Wednesday 19 June 2013

Fleet Foxes by Fleet Foxes

With their full-length self-titled debut, Fleet Foxes found themselves at the top of many of 2008's 'album of the year' lists. When you look back, sometimes these lists only serve to highlight albums that fail to stand the test of time. But last year it featured well in Pitchfork's People's Listcoming in 18th place in a reader-compiled poll of the 200 best albums released in the life of the website up to that point (1996-2011).


The album's cover, a reproduction of Pieter Bruegel's Netherlandish Proverbs, echoed the music inside; seemingly of another time and out of step with the prevailing trends. The back cover, with its somewhat medieval font, while nothing particularly noteworthy in itself, continues this sense of displacement.

As with other albums featured here, it is likely I first heard about the band through The Guardian's Paul Lester via his excellent New Band of the Day (have another read, its always refreshing to revisit what people thought of a band before they became the critic's darlings).
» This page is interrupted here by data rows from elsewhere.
Hf6RhTe2 in P-62m was studied in r2SCAN, where its real part of the dielectric constant at a wavelength of 633 nm equals -1.3 and its Im(ε) at 633 nm equals 21.
TmAcWO$_6$ in P312 was studied in r2SCAN shifted to the HSE06 gap, where its long-wavelength index of refraction equals 2.02, its optical permittivity ε$_{opt}$ equals 4.08, its real refractive index (589 nm) equals 2.07, its long-wavelength Δn equals 0.050, its Δn(589 nm) equals 0.053 and its Abbe coefficient equals 28.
First-principles data

Compound, Symmetry, Functional, Remark, Energy of mixing from Sr2Ni2GeSi and Sr2Cu2GeSi in the P4mm structure [meV/atom]
Sr4CuNi3Ge2Si2, Fmm2, DFT-PBEsol, doubtful: the cell and its end members may not have kept one structure, 7.504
Simulation summary

rutile-type BeF2 [P4_2/mnm] was studied in DFT (PBEsol), where its average high-frequency dielectric constant equals 2.329, its directionally averaged long-wavelength refractive index equals 1.526 and its birefringence n_∥ − n_⊥ relative to the optic axis equals 0.016. In the lab, BeF2 (phase not stated) shows a refractive index of 1.33 (at 590 nm).

Within PET-OMAD-S (machine-learned potential), ordered Ta0.25Nb0.75P [Pmm2] is found to have a min. optical phonon freq. at Γ (imag. as negative) of 76.31 cm⁻¹.

Sb2O3 [P-3m1] was studied in PW91, where its V/N equals 14.6 Å³ per atom. In the lab, Sb2O3 (Fd-3m) shows a volume of 17.34 Å³/atom (diffraction).

Within DFT (r2SCAN), ordered W0.75Mo0.25O3 [P4] is found to have a conduction-band effective mass of 0.28 m_0.

Within GFN1-xTB (tight binding), ordered GaP0.5As0.5 [Pmn2_1] (+2% (001) biaxial strain, out-of-plane dimension fixed) is found to have a min. optical phonon freq. at Γ (imag. as negative) of 64.98 cm⁻¹.

CrWO6 [P4/mmm] (-3% (001) biaxial strain, out-of-plane dimension fixed) was studied in DFT (PBE) (remark: doubtful), where its largest on-site spin moment equals 0.103 μ_B.

Within optB88-vdW, 1T-TiTe2 [P-3m1] is found to have a V/N of 28.2 Å³ per atom. Experiment gives it a volume of 26.76 Å³/atom (diffraction).

hcp Cu was studied in DFT (LDA), where its V/N equals 11.1 Å³ per atom. In experiments on Cu (Fm-3m), the volume is 11.81 Å³/atom (diffraction).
beta-mercury sulfide, +1.5% biaxial strain parallel to (001), zero out-of-plane strain by DFT-r2SCAN -> energy relative to the unstrained cell 4.127 meV/atom, mean in-plane stress, positive in tension 1.696 GPa
Cr3Ge (Pm-3n, No. 223), (111)-plane biaxial strain: -3% by DFT-r2SCAN -> energy relative to the unstrained cell 34.16 meV/atom, mean in-plane stress, positive in tension -16.22 GPa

{"compound": "WMoTe4", "space_group": "C2/m", "system": "under uniaxial strain of +1.6% in the [001] direction, other dimensions fixed", "method": "rev-vdW-DF2", "elastic strain energy [meV per atom]": 2.433, "uniaxial stress σ (positive in tension) [GPa]": 1.955}
{"compound": "MoSSe", "space_group": "P63mc", "system": "biaxially strained by +0.8% in the (0001) plane", "method": "MACE-MPA-0+D3(BJ) (machine-learned potential)", "elastic strain energy [meV per atom]": 2.093, "average in-plane stress (tensile positive) [GPa]": 2.186}
{"compound": "SrLiSn", "space_group": "P63/mmc", "system": "(0001) biaxial strain, ε_∥ = +1.5%, ε_⊥ = 0", "method": "MACE-MPA-0 (machine-learned potential)", "elastic strain energy [meV per atom]": 3.024, "average in-plane stress (tensile positive) [GPa]": 1.086}
{"compound": "MoRu3", "space_group": "P63/mmc", "system": "(0001) biaxial strain, ε_∥ = +3%, ε_⊥ = 0", "method": "SevenNet-l3i5 (machine-learned potential)", "elastic strain energy [meV per atom]": 46.31, "average in-plane stress (tensile positive) [GPa]": 15.65}
{"compound": "Sn3SiO8", "space_group": "R-3", "system": "biaxially strained by -3% in the (10-10) plane", "method": "DFT (PBE)", "remark": "doubtful", "elastic strain energy [meV per atom]": 27.16}
{"compound": "WMoSe2Te2", "space_group": "P3m1", "system": "biaxially strained by +2.25% in the (0001) plane", "method": "rVV10", "elastic strain energy [meV per atom]": 12.03, "average in-plane stress (tensile positive) [GPa]": 3.457}
{"compound": "GeSiO4", "space_group": "C2221", "system": "-1% biaxial strain in the (010) plane", "method": "MACE-MPA-0 (machine-learned potential)", "elastic strain energy [meV per atom]": 0.401, "average in-plane stress (tensile positive) [GPa]": -0.407}
{"compound": "L12 TaCo3", "system": "biaxially strained by -0.75% in the (110) plane", "method": "EAM (force field)", "elastic strain energy [meV per atom]": 1.628, "average in-plane stress (tensile positive) [GPa]": -2.827}
{"compound": "ScInN2", "space_group": "R-3m", "system": "biaxially strained by -3.6% in the (0001) plane", "method": "DFT (PBEsol)", "elastic strain energy [meV per atom]": 46.77, "average in-plane stress (tensile positive) [GPa]": -18.33}
{"compound": "TaNbP2", "space_group": "Imm2", "system": "+1.5% shear strain between [010] and [100]", "method": "WC", "elastic strain energy [meV per atom]": 2.222, "tangential stress [GPa]": 3.036}
{"compound": "h-BN", "space_group": "P63/mmc", "system": "biaxially strained by -1.2% in the (0001) plane", "method": "rVV10", "elastic strain energy [meV per atom]": 8.981, "average in-plane stress (tensile positive) [GPa]": -13.36}
{"compound": "high quartz (SiO2)", "system": "under uniaxial strain of +3% in the [1-100] direction", "method": "CHGNet 0.3.0 (machine-learned potential)", "elastic strain energy [meV per atom]": 4.181, "uniaxial stress σ (positive in tension) [GPa]": 3.296}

Also from the Guardian, a nice piece here by Jonathan Jones on judging albums by their cover, in which he concludes, "[a]s for Fleet Foxes, the thrill of their cover is that it ignores all convention and fashion - instead of a designer image here is raw art. It is a classic, and so is the recording inside." The album artwork went on to win the Art Vinyl prize for best cover that year.

As lead singer Robin Pecknold told Drowned In Sound: "“When you first see that painting it’s very bucolic, but when you look closer there’s all this really strange stuff going on, like dudes defecating coins into the river and people on fire, people carving a live sheep, this weird dude who looks like a tree root sitting around with a dog. There’s all this really weird stuff going on. I liked that the first impression is that it’s just pretty, but then you realise that the scene is this weird chaos. I like that you can’t really take it for what it is, that you’re first impression of it is wrong.”